Japanese prices pressures starting to broaden, with trimmed mean CPI at highest since 2008
Another relatively quiet day for Japanese economic releases brought the BoJ’s estimates of underlying inflation. Last week’s main inflation measures saw the headline CPI rate jump 0.4ppt to 0.9%Y/Y, a three-year high. But when excluding food and energy, the internationally comparable core measure of inflation remained very weak at -1.0%Y/Y. Admittedly, this weakness in part reflects special factors relating to the government’s decision to cut mobile phone tariffs last April – base effects of this decision continue to knock 1.5ppts off headline CPI. But on the whole, today’s data from the BoJ illustrated the moderate pickup in underlying price pressures over recent months. For example, the share of items in the CPI basket with prices increasing rose in February to 64%, the most since August 2016. And the 10% trimmed mean CPI rose 0.2ppt to 1.0%Y/Y, the highest since October 2008, albeit still well below the US and euro area measures of trimmed mean CPI at 5.7%Y/Y and 4.3%Y/Y respectively as well as the BoJ’s 2% inflation target.

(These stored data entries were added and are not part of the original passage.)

First-principles data

PET-OMat-S (machine-learned potential) run on AgAl3Ge2Y3 [P-62m, hexagonal], (10-10) surface, 6.0 Å film finished: surface energy = 1.06 J/m²
EAM (force field) run on TaTi5 [P-62m, hexagonal], (10-10) surface, 17.4 Å film finished: surface energy = 1.45 J/m²
BLYP run on N2OZr2 [C2/m, monoclinic], (100) surface, 15.6 Å film (remark: doubtful: it includes the strain energy of another functional's geometry) finished: surface energy = 1.23 J/m²
optB88-vdW run on SrPt4Ga2 [P42/mnm], (001) surface, 6.0 Å film (remark: doubtful: it includes the strain energy of another functional's geometry) finished: surface energy = 1.61 J/m²
r²SCAN+D3(BJ) run on V5Si [Cmmm], (100) surface, 4.1 Å film finished: surface energy = 3.01 J/m²
DFT (PBEsol) run on Zn3Zr2 [P4/mbm, tetragonal], (100) surface, 6.5 Å film finished: surface energy = 1.89 J/m²
r²SCAN+SOC run on Sr2Pd [I4/mcm], (101) surface, 10.1 Å film (remark: doubtful: it includes the strain energy of another functional's geometry) finished: surface energy = 0.49 J/m²
r2SCAN meta-GGA run on BaAs2Te2Se6 [P-1], (110) surface, 13.0 Å film finished: surface energy = 0.15 J/m²
MACE-MPA-0 (machine-learned potential) run on α-cristobalite GeO2 [P41212, tetragonal], (101) surface, 12.3 Å film finished: surface energy = 0.78 J/m²
r2SCAN meta-GGA run on In3Ru [P42/mnm, tetragonal], (100) surface, 14.0 Å film finished: surface energy = 1.54 J/m²
DFT-LDA run on CaIrNiP2 [I-4m2, tetragonal], (100) surface, 5.9 Å film (remark: doubtful: it includes the strain energy of another functional's geometry) finished: surface energy = 1.32 J/m²
HISS run on PtTeY2 [R-3m, rhombohedral], (11-20) surface, 10.2 Å film (remark: doubtful: it includes the strain energy of another functional's geometry) finished: surface energy = 0.97 J/m²
r2SCAN meta-GGA run on LiO4PZn [I-4, tetragonal], (100) surface, 9.5 Å film finished: surface energy = 0.75 J/m²
DFT-LDA run on In4GaP4Sb [Imm2], (100) surface, 8.4 Å film (remark: doubtful: it includes the strain energy of another functional's geometry) finished: surface energy = 0.68 J/m²
PET-OMat-S (machine-learned potential) run on Hg2Zn3S4Se [I-4m2], (100) surface, 3.9 Å film finished: surface energy = 0.20 J/m²
SOGGA run on Ga2NTi3 [P4132, cubic], (001) surface, 10.2 Å film (remark: doubtful: it includes the strain energy of another functional's geometry) finished: surface energy = 2.42 J/m²
WC run on As2CaFeNi [I-4m2, tetragonal], (100) surface, 7.9 Å film (remark: not the ground state; doubtful: it includes the strain energy of another functional's geometry) finished: surface energy = 1.37 J/m²
PET-MAD-S 1.6 (machine-learned potential) run on InY2Zn [P4/mmm, tetragonal], (110) surface, 10.1 Å film finished: surface energy = 1.10 J/m²
MEAM (force field) run on Al3Co2Ni [P4/mmm, tetragonal], (110) surface, 8.0 Å film finished: surface energy = 1.57 J/m²
HISS run on Cu2HfTi3 [P4mm, tetragonal], (110) surface, 8.4 Å film (remark: doubtful: it includes the strain energy of another functional's geometry) finished: surface energy = 2.22 J/m²
MACE-MPA-0 (machine-learned potential) run on La2Pd6P [R-3m], (0001) surface, 22.6 Å film finished: surface energy = 1.00 J/m²
MACE-MPA-0 (machine-learned potential) run on VPdAu [I4mm], (110) surface, 5.8 Å film finished: surface energy = 1.46 J/m²
r²SCAN+SOC run on Hf5Pd3 [P4/mmm, tetragonal], (110) surface, 4.6 Å film (remark: doubtful: it includes the strain energy of another functional's geometry) finished: surface energy = 1.85 J/m²
PET-MAD-S 1.6 (machine-learned potential) run on As2Cd [P21/c, monoclinic], (001) surface, 8.2 Å film finished: surface energy = 0.51 J/m²
HISS run on Ni6PtZn2 [C2/m, monoclinic], (100) surface, 11.3 Å film (remark: doubtful: it includes the strain energy of another functional's geometry) finished: surface energy = 0.80 J/m²
r²SCAN+D4 run on BaSrTe2 [R3m], (11-20) surface, 11.7 Å film finished: surface energy = 0.60 J/m²
PET-OMat-S (machine-learned potential) run on GeSc2Se [R-3m, rhombohedral], (10-10) surface, 4.4 Å film finished: surface energy = 0.98 J/m²
SevenNet-l3i5 (machine-learned potential) run on HfScZn2 [P4/mmm, tetragonal], (110) surface, 9.2 Å film finished: surface energy = 1.01 J/m²
r2SCAN meta-GGA run on Ag2Al2Ba [I4/mmm, tetragonal], (100) surface, 4.4 Å film finished: surface energy = 0.81 J/m²
MS-B86bl run on GeMgPdPt [F-43m, cubic], (110) surface, 4.4 Å film (remark: doubtful: it includes the strain energy of another functional's geometry) finished: surface energy = 0.80 J/m²
PET-OMat-S (machine-learned potential) run on AgAu3 [P-6m2, hexagonal], (11-20) surface, 5.7 Å film finished: surface energy = 0.81 J/m²
r²SCAN-L run on BaMgF4 [Cmcm], (010) surface, 14.4 Å film (remark: doubtful: it includes the strain energy of another functional's geometry) finished: surface energy = 0.34 J/m²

Euro area consumer confidence expected to fall to its lowest in at least a year
Looking ahead to the rest of the day, the European Commission’s preliminary consumer confidence index for March is likely to report the sixth successive monthly drop to the lowest level in at least one year as the Ukraine war raises uncertainty over the near-term outlook amid surging price pressures.

US new home sales numbers to report modest bounce back
On the US data front, today brings just new home sales figures for February. Home builders reported a drop in buyer traffic last month, although the prospect of higher mortgage rates could push some to bring forward their home purchase.